1. The Ass-Slap: Used in times of heightened competition. Flattened hand, quick slap means an easy, yet important victory. The more of a cuppage of the hand, the more stunning and hard-fought a victory. Be weary of over use, and never, never hug during this.
2. The High Five or Fistbump: Again a competitive use, or the acquiring of a great feat! Depending on its use, you could've made out with a hot chick, shot a deer, won an award, had a kid, or defended your title in the Tether ball championship. High fives are familiar territory and something best used with people who are old as fucking Don Knotts. Fistbumps are for baby-boomers.
3. The Punch in the Arm: This is for your bros who you make fun of. This is the one that crosses friendship barriers between those who reside in different social settings. Its like a skater being friends with a hick, or a metro sexual being friends with a meat head. The punch i the arm reminds you that yeah sometimes you wanna just hit your other friend for being different, but hell... you'd have their back in a bar fight any day.
4. Wrestling or Brawling: Birthed from boredom and an over abundance of testosterone in the room. Keep your bravado in check and beware of the dude pitching a tent, this can get real gay, real quick. If its two friends who need to iron out some anger, just let it happen and officiate in an unbiased way. If we learned anything from "The Quiet Man" its that sometimes fighting is necessary because if you let angst boil, its gonna spill out to a hellacious result eventually.

* WHAT NEEDS TO BE DONE *
List the headings of all the numbered entries in the text on physical contact between friends, in the order in which they appear.

* DATA SUPPLIED *
compound & symmetry & system & theory & remark & result \\
\hline
monoclinic YSb3Se6 & P21/m & antimony on the selenium site, defect formation energy minimized over growth conditions & ML-r²SCAN+rVV10 with HSE06 band edges & further charges may be stable & formation energy ΔE_f with the Fermi level at the center of the bandgap 0.68 eV \\
MgTeF6 & Fdd2 & - & ML-r2SCAN meta-GGA & - & CBM effective mass 2.17 m_0 \\
tetragonal Sr2Nb5O9(001) grown on rhombohedral cesium oxide (0001) & - & - & ML-r²SCAN+rVV10 & this method failed a lab check & work of separation 0.43 J/m2 \\
trigonal Rb5Sb3H5Ir3 & P3m1 & - & ML-r²SCAN+rVV10 & - & CBM effective mass 0.54 m_0 \\
R-3m KHoS2(0001) on Fm-3m TaN(100) & - & - & ML-r²SCAN+rVV10 & this method failed a lab check & work of separation 0.25 J/m2 \\
Li8Bi2PbO10 & C2/m & - & ML-r2SCAN meta-GGA & - & estimated bandgap energy 0.80 eV \\
hexagonal potassium tetrasilicate & P63/m & - & ML-r2SCAN meta-GGA & - & optical dielectric constant calculated with r2SCAN 2.59 \\
amorphous Hf16.2La15.8Bi4.8O63.2 & - & - & ML-r²SCAN+rVV10 & a learned potential made the glass & ΔE_form -3.46 eV atom⁻¹ \\
rhombohedral Ho3ScO6 & R-3 & holmium-site zirconium & ML-DD-RSH-CAM & further charges may be stable; 4f levels left out & (1+/0) charge transition level above the VBM 6.51 eV \\
TiPt3/H-terminated diamond(111) & - & - & ML-r²SCAN with HSE06 band edges & this method failed a lab check & Φ_Bn 4.74 eV \\
tetragonal ZrInGe(001) surface & P-4m2 & - & ML-r2SCAN meta-GGA & - & γ_surf 0.90 J/m2 \\
orthorhombic TiNbMo6 & Amm2 & - & ML-r2SCAN meta-GGA & - & bulk modulus B_0 239 GPa \\
Mn3Fe7Si2 & Immm & - & ML-r2SCAN meta-GGA & - & formation energy from the elements -0.10 eV atom⁻¹ \\
hexagonal zinc oxide (11-20) on top of cubic strontium titanate (100) & - & - & ML-r²SCAN+rVV10 with HSE06 band edges & - & barrier height for holes going from ZnO to SrTiO3 0.07 eV \\
P-42m AgIn5Se8(001) on I-42d AgGaS2(101) & - & - & ML-r²SCAN+rVV10 with HSE06 band edges & - & barrier height for holes going from AgIn5Se8 to AgGaS2 -0.06 eV \\
cubic Ba3Li13Ag6Sn6 & Fm-3m & - & ML-r2SCAN meta-GGA & - & intraband plasma frequency 2.66 eV \\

Within ML-DFT (r2SCAN), SnZnLi2Te4 [I-42m] is found to have a high-frequency dielectric constant of 7.30.

Ca5V3O12Br [P-1] was studied in ML-hybrid DFT (HSE06), where its high-frequency dielectric constant equals 3.31.

Ti8PbMg3F40 [Cm] was studied in ML-PBE0, where its high-frequency dielectric constant equals 2.19.

Bi6IO12 [R-3] was studied in ML-DFT (r2SCAN), where its electronic dielectric permittivity ε_el (r2SCAN meta-GGA) equals 6.03.

Within ML-DFT (r2SCAN), Ag2Tl15Sc9Sb2O42 [Cmm2] is found to have an electronic dielectric permittivity ε_el (r2SCAN meta-GGA) of 5.75.

YNaGe2O6 [C2/c] was studied in ML-hybrid DFT (HSE06), where its high-frequency dielectric constant equals 2.94.

WAg2Se4 [I-42m] was studied in ML-r²SCAN and r²SCAN+rVV10, where its high-frequency dielectric constant equals 6.93.

HgMg2Te3 [Cmc2_1] was studied in ML-DFT (r2SCAN), where its electronic dielectric permittivity ε_el (r2SCAN meta-GGA) equals 6.39.

Ca3Ge9B36C [R3m] was studied in ML-DFT (r2SCAN), where its high-frequency dielectric constant equals 8.8.

Al6Bi5O15F3 [P6_3/m] was studied in ML-hybrid DFT (HSE06), where its high-frequency dielectric constant equals 3.86.

In2ZnTe3Se [P1] was studied in ML-r²SCAN and r²SCAN+rVV10, where its high-frequency dielectric constant equals 8.4.

RuGdBa2O6 [P2_1/c] was studied in ML-hybrid DFT (HSE06), where its high-frequency dielectric constant equals 5.02.

Within ML-r²SCAN and r²SCAN+rVV10, AlGeTe [R-3m] is found to have a high-frequency dielectric constant of 8.9.

Within ML-hybrid DFT (HSE06), Ag2NaC5O4 [P-1] is found to have a high-frequency dielectric constant of 3.47.

TiYNaO4 [P4/nmm] was studied in ML-hybrid DFT (HSE06), where its high-frequency dielectric constant equals 3.75.

Within ML-r²SCAN+U and HSE06, MnRbCs2F6 [I4/mmm] is found to have a high-frequency dielectric constant of 2.21.

Cu5Ta3O10 [C2/m] was studied in ML-hybrid DFT (HSE06), where its high-frequency dielectric constant equals 4.57.

Ge4Te3Se [R3m] was studied in ML-HSEsol, where its high-frequency dielectric constant equals 31.7.

Within ML-hybrid DFT (HSE06), Ba4Te3S [Cmmm] is found to have a high-frequency dielectric constant of 5.06.

Zr3Co4Sb2Bi2 [I-42m] was studied in ML-DFT (r2SCAN), where its high-frequency dielectric constant equals 19.8.

W12BeZn11O48 [C2] was studied in ML-hybrid DFT (HSE06), where its high-frequency dielectric constant equals 4.40.

Within ML-DFT (r2SCAN), Ag2C6N5H4Br [Cc] is found to have an electronic dielectric permittivity ε_el (r2SCAN meta-GGA) of 3.54.

Within ML-DFT (r2SCAN), U2O2IBr [P4mm] is found to have an electronic dielectric permittivity ε_el (r2SCAN meta-GGA) of 5.96.

C12H23NO4 [Cc] was studied in ML-hybrid DFT (HSE06), where its high-frequency dielectric constant equals 2.30.

Within ML-hybrid DFT (HSE06), NbPt3RbO9 [P-6c2] is found to have a high-frequency dielectric constant of 4.81.

NiK4As2 [R-3m] was studied in ML-hybrid DFT (HSE06), where its high-frequency dielectric constant equals 5.03.

Cr2NbLa4SbO14 [Imma] was studied in ML-hybrid DFT (HSE06), where its high-frequency dielectric constant equals 4.54.

Within ML-r²SCAN+U and HSE06, Mn3SrO6 [R3] is found to have a high-frequency dielectric constant of 5.55.

Within ML-hybrid DFT (HSE06), YScS4 [Ibam] is found to have a high-frequency dielectric constant of 6.95.

Ba5Sb4O15 [P-3m1] was studied in ML-DFT (r2SCAN), where its electronic dielectric permittivity ε_el (r2SCAN meta-GGA) equals 4.06.

Ca2Ti3Fe3N2O11 [P-1] was studied in ML-r²SCAN and HSE06, where its high-frequency dielectric constant equals 4.83.

Within ML-DFT (r2SCAN), Sc2Zn2SnGe7N14 [P21/c] is found to have an electronic dielectric permittivity ε_el (r2SCAN meta-GGA) of 5.65.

* RESPONSE FOR THIS EXERCISE *
The Ass-Slap
The High Five or Fistbump
The Punch in the Arm
Wrestling or Brawling